More than 30 years have passed since the EB-5 Immigrant Investor Program was introduced in 1990, and a lot can change over three decades. The program spent its first two decades with little attention, issuing only a small portion of its annual 10,000 EB-5 investment visas. But after the 2008 financial crisis, popularity skyrocketed as projects turned to the EB-5 program to secure financing otherwise impossible to attain. Then, the situation reversed, and the EB-5 program faced more demand than it could handle, with lengthy backlogs forming for EB5 investment participants from high-demand countries like China and Vietnam.
Even as the EB-5 program careened through the 2010s in drastically different circumstances than its first two decades, the program regulations remained the same. EB-5 reform is needed—it’s been necessary for several years, and it’s still necessary in July 2021. But when Congress failed to pass comprehensive EB-5 legislation reform, the Department of Home Security (DHS) took matters into their own hands by releasing the Modernization Rule in November 2019. The new regulations transformed the EB-5 program in three main ways, generally to the displeasure of EB-5 investment participants and other stakeholders.
Priority Date Retention
Priority date retention is the only Modernization Rule change received positively by EB5 investment stakeholders. This change allows EB-5 investors to retain the priority date of their original I-526 petition when filing subsequent I-526 petitions, which may be necessary if, for example, the investor’s affiliated EB-5 regional center is terminated through no fault of their investor. Against the backdrop of ever-increasing backlogs, low productivity at United States Citizenship and Immigration Services (USCIS), and rampant regional center terminations, priority date retention can be invaluable indeed. According to DHS, this change generally received positive feedback.
Minimum Investment Amount Hike
Praise for the priority date retention change paled in comparison to the outrage directed at DHS’s 80% hike to the minimum EB5 investment amount. When the Modernization Rule regulations went into effect on November 19, 2019, the minimum investment amount for regular EB-5 projects leaped from $1 million to $1.8 million overnight. For targeted employment area (TEA) projects, the rate increased by the same percentage, climbing from $500,000 to $900,000. Suddenly, countless prospective investors were priced out of the market, and EB5 investments were nowhere near as attractive as they once had been.
DHS argued the hike was necessary to stay in line with inflation. When factoring in inflation, the $900,000 and $1.8 million amounts are roughly equivalent to the value of $500,000 and $1 million in 1990. The Modernization Rule also implemented measures to continually increase the minimum investment amounts in line with inflation in increments of five years, with the next scheduled increase in 2024.

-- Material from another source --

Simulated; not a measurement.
{"material": "amorphous Al₀.₇Zr₀.₃O₁.₂N₀.₃ on Ge", "family": "amorphous insulators on silicon, germanium and other cubic channels", "design": {"channel": "Ge", "host": "Al", "guest": "Zr", "share": 0.3, "nitrogen": 0.2}, "what": "one periodic stack of amorphous Al₀.₇Zr₀.₃O₁.₂N₀.₃ and Ge(001), with two interfaces", "formula": "Al40Zr17Ge88N20O80", "method": "A stack is periodic, with two abrupt interfaces on Ge(001), and has no native oxide, interlayer, hydrogen or fixed charge. The insulator has just enough extra anions to take the electrons of the faces' cut bonds. The insulator was melted and quenched between the faces by the learned potential PET-MAD, with every mass set to 25 u, under restraints that keep the channel whole, its back bonds free of anions, the anions apart and the film unpolarised. Then r²SCAN relaxed it for up to about eight steps at one k-point, with the channel's inner planes held, and lined up the two sides by the potentials at their atoms. The insulator's edges are medians over 6 cells of the glass alone, which PET-MAD quenched and r²SCAN relaxed. They are from PBE0 with 1/ε∞ of exact exchange, in one snapshot of PET-MAD's zero-point and 300 K vibrations. The channel's edges are HSE06's at r²SCAN's lattice, with the valence edge raised as spin–orbit coupling raises r²SCAN's. The code is our DFT code, but for the channel's lattice and spin–orbit shift and the glass's ε∞, which are VASP's.", "check_against_measurements": {"summary": "This method failed its check, against internal photoemission from one group on 12 channels and photoemission from seven groups on silicon. Between channels, a change in the insulator's conduction edge over the channel's valence edge was 0.68 eV off (root mean square), where 0.5 was allowed and predicting no change gives 0.70. A change of insulator was 0.69 eV off for electrons, against 0.64, and 0.87 for holes, against 0.92. Without silica, both were about twice as far off as predicting no change. Against internal photoemission, the conduction edges of insulators other than silica lay 0.5 eV too low on silicon, on average, and 0.5 eV too high on germanium. Barriers for holes were 0.7 eV too high on average, and Al₂O₃'s and HfO₂'s on silicon 0.9 to 2.3 eV too high. Nine of the alloy channels weren't compared, SiGe among them. The channel's gap, which the barrier for electrons subtracts, is unchecked, as are the density, the permittivity and the bonds.", "properties": {}}, "caveats": ["The potential feels no long-range field, and it sets where the ions near the interface end up, and so the interface's dipole. Melting eight pairs again in r²SCAN moved their mean barriers by up to 0.7 eV, and the standard errors leave that out.", "A stack has a gap if r²SCAN gives it over 0.3 eV at its one k-point. The others are averaged in, and the mean is unsound if they are the majority.", "By our own rule, a cell is partly crystallised if its cations' strongest Bragg peak is over half a perfect crystal's. Glassy ones have 0.15 to 0.4 of it, and some lie between.", "The hybrid's gaps of these glasses can miss those of real films by about 2 eV either way. Silica's is 9.9 eV against a measured 8.9 (Afanas'ev and Stesmans, 2000)."], "against_photoemission": "This very pair wasn't compared. In the check's Al₂O₃ on Ge, the insulator's conduction edge over the channel's valence edge is 0.58 eV above one group's measured value, and the barrier for holes is 0.48 eV above what follows from that group's gap of the insulator. Nitrogen moves the valence edge, and this design may miss by another amount.", "this_stack": {"electron_barrier_ev": 2.025, "hole_barrier_ev": 2.539, "r2scan_gap_at_one_k_point_ev": 0.437}, "mean_of_all_stacks": {"electron_barrier_ev": 2.016, "hole_barrier_ev": 2.547, "percent_with_a_gap": 70.0}, "partly_crystallised": false, "strongest_bragg_peak_of_the_cations":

Naturally, EB-5 investment stakeholders were upset about this new development—some prospective investors had to give up their dreams of U.S. permanent residency, some projects lost access to high-quality EB-5 funding, and some regional centers faced difficulties attracting investors under the higher investment amounts. However, since the regulation had been announced a few months in advance, the industry saw a surge in EB5 investments as applicants rushed to beat the November 19, 2019, deadline.
Tightened TEA Designations
The third and final major change the Modernization Rule introduced to the EB-5 program was restrictions on TEA designations. Traditionally, TEAs have been designated by the respective state, which resulted in uneven designation and different criteria nation-wide. These state-by-state discrepancies, coupled with instances of gerrymandering to designate affluent urban areas as TEAS, were cited as a key reason behind DHS’s decision to tighten DHS regulations and centralize the designation determination at USCIS.
As many as 43% new commercial enterprises (NCEs) with TEA designation were affected by the changes, according to DHS statistics, and not only because USCIS is stricter with designations than some states had been. The new regulation also made it more difficult to group census tracts together to create a TEA, as had been common practice previously. Under the Modernization Rule, an investor can only include census tracts directly adjacent to the one where the NCE is physically located, dramatically cutting down on the ability to create new tracts.
Opposition and Repeal
A few disgruntled EB-5 regional centers challenged the Modernization Rule in court, arguing it had been illegitimately enacted and asking the courts to repeal the regulations. Many EB5 investment stakeholders could empathize with the regional centers grievances but saw the lawsuit as an unnecessary distraction when faced with the dire issue of looming expiry for the EB-5 Regional Center Program. But to the industry’s surprise, the courts indeed overturned the Modernization Rule, reverting the EB-5 program back to its pre-November 2019 state.
For around a week, EB-5 investors rushed to submit their I-526 petitions at the lower $500,000 or $1 million amounts. With the shock ruling having been delivered so shortly before the regional center program expired, there was little time to take advantage of the presumably temporary lower EB-5 investment amounts. On June 30, 2021, the regional center program did indeed expire, and as of July 13, 2021, USCIS is no longer accepting I-526 petitions affiliated with regional centers, although direct investors may still file with the lower minimum investment amounts. The Modernization Rule will likely be reinstated, but the future of the EB-5 program is uncertain in these chaotic times.